- [ACTIVITY]:
The entries below must be repeated exactly. None may be skipped.

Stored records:
{"formula": "InB4P3As2", "sg": "#160", "case": "P = 6 GPa", "xc": "MACE-MPA-0 (machine-learned potential)", "lowest optical phonon at the zone centre (negative if imaginary) [cm⁻¹]": 41.59}
{"formula": "Zn2Hg2CdSe5", "sg": "#119", "case": "biaxially strained by +2% in the (001) plane", "xc": "Stillinger-Weber (force field)", "energy relative to the unstrained cell [meV/atom]": 5.385, "mean in-plane stress, positive in tension [GPa]": 1.648}
{"formula": "Ru5Ge", "sg": "#10", "case": "-1% uniaxial deformation along [010]", "xc": "DFT (PBEsol)", "remark": "doubtful: it relaxed to a cell whose proportions differ from the given one's by over 8%; without LO-TO splitting", "highest zone-center phonon frequency [cm⁻¹]": 247}
{"formula": "Cd3Ca2Se4Te", "sg": "#8", "case": "+0.75% uniaxial deformation along [100]", "xc": "r2SCAN meta-GGA", "remark": "without LO-TO splitting", "highest zone-center phonon frequency [cm⁻¹]": 202}
{"formula": "GaMn2W", "sg": "#225", "xc": "r2SCAN meta-GGA", "formation energy [eV per atom]": -0.01}
{"formula": "B1 YN", "case": "biaxially strained by +1.5% in the (001) plane, cell otherwise fixed", "xc": "HSE06 hybrid DFT", "calculated smallest direct gap [eV]": 1.588, "energy relative to the unstrained cell [meV/atom]": 8.235, "mean in-plane stress, positive in tension [GPa]": 5.793, "experiment": "unstrained YN (Fm-3m): smallest direct gap 1.45 eV (powder, optical absorption edge)"}
{"formula": "CrRh", "sg": "P4/mmm", "xc": "HSE06 hybrid DFT", "volume [Å³ per atom]": 12.4}
{"formula": "TiSrN2", "sg": "#166", "xc": "PET-MAD-S 1.6 (machine-learned potential)", "formation energy [eV per atom]": -1.39}
{"formula": "Zn2LaBaSi2", "sg": "#164", "case": "biaxially strained by +2% in the (0001) plane", "xc": "HSE06 hybrid DFT", "density of states within about 0.2 eV of the Fermi level [states/eV per atom]": 0.490, "energy relative to the unstrained cell [meV/atom]": 9.054, "mean in-plane stress, positive in tension [GPa]": 2.708}
{"formula": "NiMn3Y2Ge4", "sg": "#21", "xc": "PET-OMat-S (machine-learned potential)", "shear modulus (Hill average) [GPa]": 52.72, "Young's modulus (Hill average) [GPa]": 134.3, "highest zone-centre vibration of the computed cell [cm⁻¹]": 286.3, "energy of mixing from YMn2Ge2 and YNi2Ge2 in the I4/mmm structure [meV/atom]": 22.90, "Poisson's ratio (Hill average)": 0.273, "longitudinal speed of sound in a polycrystal [km/s]": 4.966}
{"formula": "HgMgTe2", "sg": "#31", "xc": "PET-MAD-S 1.6 (machine-learned potential)", "shear modulus (Hill average) [GPa]": 11.67, "Young's modulus (Hill average) [GPa]": 31.69, "Poisson's ratio (Hill average)": 0.358, "longitudinal speed of sound in a polycrystal [km/s]": 3.026, "transverse speed of sound in a polycrystal [km/s]": 1.423, "elastic Debye temperature [K]": 146.3}
{"formula": "AlIn3As4", "sg": "#25", "xc": "PET-OMat-S (machine-learned potential)", "volume [Å³ per atom]": 27.9}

- [RESULT]:
{"formula": "InB4P3As2", "sg": "#160", "case": "P = 6 GPa", "xc": "MACE-MPA-0 (machine-learned potential)", "lowest optical phonon at the zone centre (negative if imaginary) [cm⁻¹]": 41.59}
{"formula": "Zn2Hg2CdSe5", "sg": "#119", "case": "biaxially strained by +2% in the (001) plane", "xc": "Stillinger-Weber (force field)", "energy relative to the unstrained cell [meV/atom]": 5.385, "mean in-plane stress, positive in tension [GPa]": 1.648}
{"formula": "Ru5Ge", "sg": "#10", "case": "-1% uniaxial deformation along [010]", "xc": "DFT (PBEsol)", "remark": "doubtful: it relaxed to a cell whose proportions differ from the given one's by over 8%; without LO-TO splitting", "highest zone-center phonon frequency [cm⁻¹]": 247}
{"formula": "Cd3Ca2Se4Te", "sg": "#8", "case": "+0.75% uniaxial deformation along [100]", "xc": "r2SCAN meta-GGA", "remark": "without LO-TO splitting", "highest zone-center phonon frequency [cm⁻¹]": 202}
{"formula": "GaMn2W", "sg": "#225", "xc": "r2SCAN meta-GGA", "formation energy [eV per atom]": -0.01}
{"formula": "B1 YN", "case": "biaxially strained by +1.5% in the (001) plane, cell otherwise fixed", "xc": "HSE06 hybrid DFT", "calculated smallest direct gap [eV]": 1.588, "energy relative to the unstrained cell [meV/atom]": 8.235, "mean in-plane stress, positive in tension [GPa]": 5.793, "experiment": "unstrained YN (Fm-3m): smallest direct gap 1.45 eV (powder, optical absorption edge)"}
{"formula": "CrRh", "sg": "P4/mmm", "xc": "HSE06 hybrid DFT", "volume [Å³ per atom]": 12.4}
{"formula": "TiSrN2", "sg": "#166", "xc": "PET-MAD-S 1.6 (machine-learned potential)", "formation energy [eV per atom]": -1.39}
{"formula": "Zn2LaBaSi2", "sg": "#164", "case": "biaxially strained by +2% in the (0001) plane", "xc": "HSE06 hybrid DFT", "density of states within about 0.2 eV of the Fermi level [states/eV per atom]": 0.490, "energy relative to the unstrained cell [meV/atom]": 9.054, "mean in-plane stress, positive in tension [GPa]": 2.708}
{"formula": "NiMn3Y2Ge4", "sg": "#21", "xc": "PET-OMat-S (machine-learned potential)", "shear modulus (Hill average) [GPa]": 52.72, "Young's modulus (Hill average) [GPa]": 134.3, "highest zone-centre vibration of the computed cell [cm⁻¹]": 286.3, "energy of mixing from YMn2Ge2 and YNi2Ge2 in the I4/mmm structure [meV/atom]": 22.90, "Poisson's ratio (Hill average)": 0.273, "longitudinal speed of sound in a polycrystal [km/s]": 4.966}
{"formula": "HgMgTe2", "sg": "#31", "xc": "PET-MAD-S 1.6 (machine-learned potential)", "shear modulus (Hill average) [GPa]": 11.67, "Young's modulus (Hill average) [GPa]": 31.69, "Poisson's ratio (Hill average)": 0.358, "longitudinal speed of sound in a polycrystal [km/s]": 3.026, "transverse speed of sound in a polycrystal [km/s]": 1.423, "elastic Debye temperature [K]": 146.3}
{"formula": "AlIn3As4", "sg": "#25", "xc": "PET-OMat-S (machine-learned potential)", "volume [Å³ per atom]": 27.9}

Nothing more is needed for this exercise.